A Unified Bregman Alternating Minimization Algorithm for Generalized DC Programming with Application to Imaging Data

TL;DR

This paper introduces a unified algorithm for solving complex nonconvex optimization problems involving difference-of-convex functions, with applications to imaging data, ensuring convergence to critical points and simplifying subproblem solutions.

Contribution

The paper proposes a novel Unified Bregman Alternating Minimization Algorithm (UBAMA) that efficiently handles generalized DC programming problems by exploiting their structure and ensuring convergence.

Findings

Algorithm guarantees global convergence to critical points.

Subproblems are easier to solve due to Bregman regularization.

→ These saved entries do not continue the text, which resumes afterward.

| Crystal | Symmetry | System | Theory | Remark | Result | lab value |
|---|---|---|---|---|---|---|
| BrH₃K₄ | Pmmm | - | DFT (LDA) | - | energy of formation -0.69 eV per atom | - |
| LaY2AlN | P4/mmm | - | DFT-PBEsol | - | density 5.246 g/cm³; mean distance to the nearest neighbour 2.601 Å; lattice constant a 4.762 Å; lattice constant c 4.992 Å; mean distance from La to its 2 nearest neighbours 2.496 Å; mean distance from Y to its 2 nearest neighbours 2.381 Å | - |
| ZnCu3 | Fm-3m | - | DFT-r2SCAN | - | energy of formation -0.05 eV per atom | ZnCu3 (phase not stated): formation enthalpy -30.1 kJ/mol, or -0.0781 eV/atom (298 K) |
| CdHgZn2Se4 | P3m1 | +4.5% shear strain between [11-20] and [1-100] | r²SCAN+D3(BJ)+SOC | - | energy relative to the unstrained cell 2.910 meV/atom; shear stress 0.817 GPa | - |
| Pt2InGa | P4/mmm | - | DFT-r2SCAN | - | energy of formation -0.50 eV per atom | - |
| Ti₂Tl | I4/mmm | - | PBEsol+DMFT | - | largest lasting moment of a d shell in the paramagnet 0.185 μB; largest instantaneous moment of a d shell 1.681 μB; mass enhancement of the quasiparticles 1.238 | - |
| Ge₂VW₃ | P4/mmm | - | DFT-PBEsol | - | elastic constant C33 411.9 GPa; elastic constant C44 55.51 GPa; Poisson's ratio (Hill average) 0.350; longitudinal speed of sound in a polycrystal 4.929 km/s; transverse speed of sound in a polycrystal 2.370 km/s; elastic Debye temperature 323.5 K | - |
| Ti2V3C4 | C2/m | at 4 GPa | HISS | - | volume 9.8 Å³ per atom | - |
| NiTe | R-3m | - | HSEsol | - | density of states within about 0.2 eV of the Fermi level 0.527 states/eV per atom; mean Fermi velocity 6.488 10⁵ m/s | - |
| CaGeN | P4/nmm | +2% uniaxial strain along [001] | DFT-r2SCAN | - | lattice constant a 3.631 Å; lattice constant c 7.312 Å; density 4.366 g/cm³; mean distance to the nearest neighbour 2.044 Å; shortest distance from N to its first shell of neighbours 1.848 Å; longest distance from N to its first shell of neighbours 1.848 Å | - |
| AlHfPd₂Sr | I-4m2 | - | DFT-PBEsol | without LO-TO splitting | top optical phonon 274 cm⁻¹ | - |
| Sn₃V | I4/mmm | - | DFT-HSE06 | - | calculated band gap 0.00 eV | - |
| CuGaSeTe | I212121 | +2.4% biaxial strain in the (100) plane, other dimensions held | DFT-HSE06 | - | calculated band gap 1.03 eV | CuGaSeTe (I-42d): band gap 1.5 eV (film, optical transmittance and reflectance) |
| Ag₃AlGa₂O₆ | C2/m | - | MS1 | - | calculated smallest direct gap 1.200 eV | - |
| TaW | P4/nmm | - | MS1 | - | density of states within about 0.2 eV of the Fermi level 0.588 states/eV per atom; mean Fermi velocity 7.395 10⁵ m/s | - |
| ordered Ba₃Mg₀.₅Zn₀.₅Se₄ | R32 | - | DFT-HSE06 | - | energy of formation -1.95 eV per atom | - |
| O₆PbRuTe | P312 | at 2.5 GPa | DFT (LDA) | - | net moment 0.22 μB per atom | - |
| CoLa₃Sn | Pm-3m | +0.8% biaxial strain in the (111) plane | SevenNet-l3i5 (machine-learned potential) | - | volume 31.2 Å³ per atom | - |
| CsLiHgTe2 | I-4m2 | - | DFT-HSE06 | - | calculated band gap 1.51 eV | - |
| γ-gallium(II) selenide | - | - | HISS | - | calculated smallest direct gap 2.286 eV | band gap 2.0 eV |
| ordered In₀.₇₅Ga₀.₂₅N | I-42m | - | DFT-r2SCAN | - | lattice constant a 4.883 Å; lattice constant c 9.721 Å; density 6.737 g/cm³; mean distance to the nearest neighbour 2.041 Å; shortest distance from In to its first shell of neighbours 2.158 Å; longest distance from In to its first shell of neighbours 2.174 Å | - |
| TaNb3CN | Cm | on the lattice of TaMo3CN | DFT-HSE06 | - | density of states within about 0.2 eV of the Fermi level 0.466 states/eV per atom | - |
| Ge₃P₄ | P-43m | - | DFT (LDA) | doubtful: it includes the strain energy of another functional's geometry | energy of formation 0.03 eV per atom | - |
| NaIn2I3 | Immm | -4.5% biaxial strain in the (010) plane, other dimensions held | DFT-PBEsol | - | energy relative to the unstrained cell 28.45 meV/atom; mean in-plane stress, positive in tension -3.069 GPa | - |
| CaHfLi₂Se₅Sr | Cm | - | MACE-MPA-0+D3(BJ) (machine-learned potential) | - | bulk modulus 51 GPa | - |
| 1T-SiTe2 | P-3m1 | +2.4% biaxial strain in the (0001) plane | DFT (LDA) | - | volume 25.5 Å³ per atom | - |
| CdPb₃S₂Te₂ | Pmmm | - | DFT-HSE06 | doubtful: the cell and its end members may not have kept one structure | energy of mixing from Pb3CdS4 and Pb3CdTe4 in the Pmmm structure 116.0 meV/atom | - |
| In2Al3As5 | I-4m2 | at 4 GPa | DFT-HSE06 | - | change in volume -5.096 % | - |
| Ir3NiSi2 | P-4m2 | - | DFT-HSE06 | - | bulk modulus 253 GPa | - |
| Al₂CuIr | P4/mmm | - | DFT (LDA) | without LO-TO splitting | top optical phonon 406 cm⁻¹ | - |
| diyttrium carbide (Y₂C) | P6₃/mmc | - | optPBE-vdW | - | volume 23.3 Å³ per atom | Y2C (R-3m): volume 22.71 Å³/atom (diffraction) |
| β-barium hexafluorozirconate | - | - | r²SCAN+D3(BJ) | - | volume 14.8 Å³ per atom | volume 15.02 Å³/atom (293 K, diffraction) |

Applicable to imaging data with improved computational efficiency.

Abstract

In this paper, we consider a class of nonconvex (not necessarily differentiable) optimization problems called generalized DC (Difference-of-Convex functions) programming, which is minimizing the sum of two separable DC parts and one two-block-variable coupling function. To circumvent the nonconvexity and nonseparability of the problem under consideration, we accordingly introduce a Unified Bregman Alternating Minimization Algorithm (UBAMA) by maximally exploiting the favorable DC structure of the objective. Specifically, we first follow the spirit of alternating minimization to update each block variable in a sequential order, which can efficiently tackle the nonseparablitity caused by the coupling function. Then, we employ the Fenchel-Young inequality to approximate the second DC components (i.e., concave parts) so that each subproblem reduces to a convex optimization problem, thereby alleviating the computational burden of the nonconvex DC parts. Moreover, each subproblem absorbs a Bregman proximal regularization term, which is usually beneficial for inducing closed-form solutions of subproblems for many cases via choosing appropriate Bregman kernel functions. It is remarkable that our algorithm not only provides an algorithmic framework to understand the iterative schemes of some novel existing algorithms, but also enjoys implementable schemes with easier subproblems than some state-of-the-art first-order algorithms developed for generic nonconvex and nonsmooth optimization problems. Theoretically, we prove that the sequence generated by our algorithm globally converges to a critical point under the Kurdyka-{\L}ojasiewicz (K{\L}) condition. Besides, we estimate the local convergence rates of our algorithm when we further know the prior information of the K{\L} exponent.